Am I the last one on earth to learn about the dot? I am feeling a little left out here folks, dot deprived actually. I came across the dot a few weeks ago, and while I thought it was interesting, I have found myself feeling somewhat consumed with this phenomenon. For those of you (if that is even possible) that might share in my dot deprivation, I pass on to you…my knowledge of the dot, “The Pale Blue Dot.”

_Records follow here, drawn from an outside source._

When Heusler Co2FeGe (+0.8% uniaxial strain along [111]) is calculated with PBEsol, the net magnetic moment is 1.36 μB/atom. When unstrained Co2FeGe (Fm-3m) is measured, the saturation moment per atom is 1.39 μB (at 4.2 or 5 K).
When BiBaKI6 (P312, trigonal) is calculated with r²SCAN+SOC (remark: doubtful), the mean electron effective mass is 1.09 m_e.
When LuCu2GaS4 (I-4) is calculated with PBEsol, the lowest optical phonon at the zone centre (negative if imaginary) is 57.02 cm⁻¹, the mean electronic relative permittivity is 7.990 and the long-wavelength refractive index (mean over directions) is 2.827.
When ZnPbHg2SeTe3 (Pmm2) (on the lattice of ZnCdHg2SeTe3) is calculated with HSE06, the mean distance to the nearest neighbour is 2.668 Å and the mean distance from the Pb site to its 4 nearest neighbours is 3.036 Å.
We ran WC on ordered Ge0.25Si0.75C (P-4m2, tetragonal) (-3% uniaxial strain along [001]) and found that its calculated smallest direct gap is 1.285 eV.
We ran r²SCAN on Ga2CdO4 (P-42m, tetragonal) (+1.2% biaxial strain in the (001) plane) and found that its static dielectric constant is 7.5.
We ran PBEsol on AlNaSe2 (C2/c, monoclinic) (+1.6% biaxial strain in the (001) plane, other dimensions held) and found that its lowest optical phonon at the zone centre (negative if imaginary) is 64.04 cm⁻¹.
We ran CHGNet 0.3.0 (machine-learned potential) on ordered PbSe0.5Te0.5 (R-3m, rhombohedral) and found that its volume is 32.7 Å³/atom.
When Au3Tl2InO6 (C2/m) is calculated with PBEsol, the formation energy is -0.62 eV/atom.
We ran HSE06 on Pb6SSe5 (C2/m, monoclinic) and found that its volume is 28.9 Å³/atom.
When Cs2Na2HgSb2 (R-3m) is calculated with HSE06, the lowest optical phonon at the zone centre (negative if imaginary) is 19.78 cm⁻¹.
We ran rVV10 on BiCa3BrCl2 (P4/mmm, tetragonal) and found that its bulk modulus is 33 GPa.
We ran HSE06+BSE on MgCaC2N4 (P2/m, monoclinic) and found that its binding energy of the lowest direct exciton is 0.972 eV and its refractive index at 589 nm with excitons is 1.917.
We ran r²SCAN on PtLa2Se (R-3m, rhombohedral) and found that its density of states within about 0.2 eV of the Fermi level is 0.623 states/eV per atom, its Drude plasma energy (mean over directions) is 2.351 eV, its Drude plasma energy (in the basal plane) is 2.671 eV, its Drude plasma energy (along c) is 1.520 eV, its resistivity times mean free path, ρλ (mean over directions) is 36.71 10⁻¹⁶ Ω m² and its resistivity times mean free path, ρλ (in the basal plane) is 28.68 10⁻¹⁶ Ω m².
We ran GW (G0W0@r²SCAN) on Cd3PbTeSSe2 (Cm, monoclinic) and found that its calculated band gap is 2.19 eV.
When AgIn4LaS8 (R3m, rhombohedral) is calculated with PBEsol (remark: doubtful: the gap is so narrow that the bands may be crossed or inverted), the calculated band gap is 0.08 eV.
When BiScSr2O6 (R-3, rhombohedral) is calculated with HSE06 (remark: doubtful), the hole mass (harmonic mean over directions) is 1.148 m_e.
When ReK2RbO4 (I-4, tetragonal) (-1.6% biaxial strain in the (001) plane) is calculated with LC-ωPBE (remark: without LO-TO splitting), the highest zone-center phonon frequency is 917 cm-1.
We ran PET-OMAD-S (machine-learned potential) on baddeleyite-type HfO2 and found that its volume is 11.3 Å³/atom. Measurements on HfO2 (P21/c) find a volume of 11.53 Å³/atom (diffraction).
We ran r²SCAN+rVV10 on cubic ZrMnF6 (+1% biaxial strain in the (001) plane, other dimensions held) and found that its net magnetic moment is 0.62 μB/atom.
We ran HSE06 on MgGeAsP (I212121, orthorhombic) (remark: doubtful: it includes the strain energy of another functional's geometry) and found that its energy of mixing from MgGeP2 and MgGeAs2 in the I-42d structure is 4.925 meV/atom.
When AgH4MoNS4 (I-4, tetragonal) is calculated with MS2 (remark: doubtful: it includes the strain energy of another functional's geometry), the formation energy is -0.35 eV/atom.
We ran LDA on SrPd2SiP (I4mm) and found that its density of states within about 0.2 eV of the Fermi level is 0.441 states/eV per atom.
When Ta2WSiC4 (P3m1) (+1.6% biaxial strain in the (0001) plane) is calculated with MACE-MPA-0 (machine-learned potential), the energy relative to the unstrained cell is 4.610 meV/atom and the mean in-plane stress, positive in tension is 3.656 GPa.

The famous photograph was taken of the Earth by Voyager 1 in 1990 from 4 billion miles away. As it exited the solar system, the late astronomer, Carl Sagan, convinced NASA to have Voyager 1 turn its view back toward the sun and snap one last photo of our planet. Earth showed up as a pale blue dot, a single pixel in the grainy image. Sagan called this view of Earth the “Pale Blue Dot” Click on picture for larger image

Sagen spoke of that powerful symbol in a commencement address he gave in 1996, a few months before his death:

Look again at that dot. That’s here. That’s home. That’s us. On it everyone you love, everyone you know, everyone you ever heard of, every human being who ever was, lived out their lives. The aggregate of our joy and suffering, thousands of confident religions, ideologies, and economic doctrines, every hunter and forager, every hero and coward, every creator and destroyer of civilization, every king and peasant, every young couple in love, every mother and father, hopeful child, inventor and explorer, every teacher of morals, every corrupt politician, every “superstar,” every “supreme leader,” every saint and sinner in the history of our species lived there – on a mote of dust suspended in a sunbeam.

The Earth is a very small stage in a vast cosmic arena. Think of the rivers of blood spilled by all those generals and emperors so that, in glory and triumph, they could become the momentary masters of a fraction of a dot. Think of the endless cruelties visited by the inhabitants of one corner of this pixel on the scarcely distinguishable inhabitants of some other corner, how frequent their misunderstandings, how eager they are to kill one another, how fervent their hatreds.

Our posturings, our imagined self-importance, the delusion that we have some privileged position in the Universe, are challenged by this point of pale light. Our planet is a lonely speck in the great enveloping cosmic dark. In our obscurity, in all this vastness, there is no hint that help will come from elsewhere to save us from ourselves.

The Earth is the only world known so far to harbor life. There is nowhere else, at least in the near future, to which our species could migrate. Visit, yes. Settle, not yet. Like it or not, for the moment the Earth is where we make our stand.

It has been said that astronomy is a humbling and character-building experience. There is perhaps no better demonstration of the folly of human conceits than this distant image of our tiny world. To me, it underscores our responsibility to deal more kindly with one another, and to preserve and cherish the pale blue dot, the only home we’ve ever known.

Thank you Carl Sagen for “The Pale Blue Dot” for sharing the visual and the perspective of what otherwise would be inconceivable…for making me feel so dot worthy.